Von Humboldt was a geographer, a naturalist and an explorer.
"He was a major figure in the classical period of physical geography and biogeography, areas of science now included in the earth sciences and ecology," according to Encyclopedia Britannica, and his main goal in life was scientific exploration.
In 1799, he got his wish, and for the next five years, he and French botanist Aime Bonpland conducted scientific research in Central and South America. The two covered more than 6,000 miles, studying grasslands, scrublands, rivers, oceans, dense tropical forests, mountains and volcanos, according to the encyclopedia.
"Humboldt and Bonpland returned with an immense amount of information," the encyclopedia entry states. "In addition to a vast collection of new plants, there were determinations of longitudes and latitudes, measurements of the components of the Earth’s geomagnetic field, and daily observations of temperatures and barometric pressure, as well as statistical data on the social and economic conditions of Mexico."

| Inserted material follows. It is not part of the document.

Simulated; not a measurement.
{"formula": "Zr3C2O", "space_group": "C2/m", "property": "electric field gradients and quadrupole couplings", "method": {"name": "r²SCAN", "program": "dft", "known_error": "In our tests on 74 crystals, 83 quadrupole couplings of various elements lay typically 10% from the measured ones, and within 25% four times in five, though small ones can be far off."}, "notes": ["The gradients are for atoms at rest. Vzz is the tensor's principal value of largest size. A coupling is the size of eQVzz/h, for the isotope's tabulated quadrupole moment Q (Stone, IAEA, INDC(NDS)-0833, 2021). A site's number counts its element's sites in the structure's order."], "structure": {"cell": {"a": 5.722, "b": 9.909, "c": 5.741, "beta": 109.5}, "sites": [["Zr", "4i", 0.2619, 0, 0.7567], ["Zr", "8j", 0.2491, 0.3382, 0.7628], ["C", "2a", 0, 0, 0], ["C", "2d", 0, 0.5, 0.5], ["C", "4g", 0, 0.334, 0], ["O", "4h", 0, 0.1661, 0.5]], "relaxed_in": "r²SCAN", "starting_structure": "a guess, made by putting other elements into another crystal's structure, and relaxing or resizing it with learned potentials"}, "values": {"sites": {"Zr1": {"Vzz_1e21_V_per_m2": -9.31, "asymmetry": 0.16, "isotope": "91Zr", "quadrupole_coupling_size_MHz": 39.6, "highest_NQR_line_MHz": 11.8}, "Zr2": {"Vzz_1e21_V_per_m2": -9.53, "asymmetry": 0.24, "isotope": "91Zr", "quadrupole_coupling_size_MHz": 40.6, "highest_NQR_line_MHz": 12.0}, "C1": {"Vzz_1e21_V_per_m2": 1.01, "asymmetry": 0.06}, "C2": {"Vzz_1e21_V_per_m2": -0.39, "asymmetry": 0.69}, "C3": {"Vzz_1e21_V_per_m2": -0.54, "asymmetry": 0.62}, "O": {"Vzz_1e21_V_per_m2": -0.55, "asymmetry": 0.33, "Vzz_axis": "at 57° to its shortest bond (to Zr)", "isotope": "17O", "quadrupole_coupling_size_MHz": 0.343, "highest_NQR_line_MHz": 0.101}}}, "ground_state": {"method": "r²SCAN", "program": "dft", "energy_above_hull_meV_per_atom": 0, "magnetic_order": "none"}, "notes_on_the_results": {"notes": ["By Löwdin's projections, O's p orbital along the axis of Vzz holds 1.67 electrons, and the two across it 1.67 each on average. These counts move charge from anions to cations, so they compare only between sites with like neighbours, and to about 0.03 electron. In our tests an imbalance of under 0.2 electron followed the gradient poorly.", "At Zr1, Zr2, C1, C2 and C3, a coarser mesh of k-points may change the gradient by up to a quarter, or by 0.04 × 10²¹ V/m² where it is small."]}, "run_times": {"this_property": ["r²SCAN single point with electric field gradients, 2 runs (12 atoms): 9 s (576 k-points) and 11 s (11×11×11 k-mesh) on 16 vCPUs (AMD EPYC).", "r²SCAN single point (12 atoms, 576 k-points): 12 s on 16 vCPUs (AMD EPYC).", "Together these used 8.5 vCPU-minutes."]}}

Humboldt would devote the next 23 years to publications on the data accumulated during his travels. And he’d spend the final 25 years of his life working on "Kosmos," a series of five volumes on the structure of the universe.
"He’s the most influence scientist you’ve never heard of," Carroll said. "He made a great impact, but was a bit under the radar — like us."
His impact, as well as the broad scope of his studies, makes von Humboldt one of the few scientists in history who can represent all of SNR’s program areas.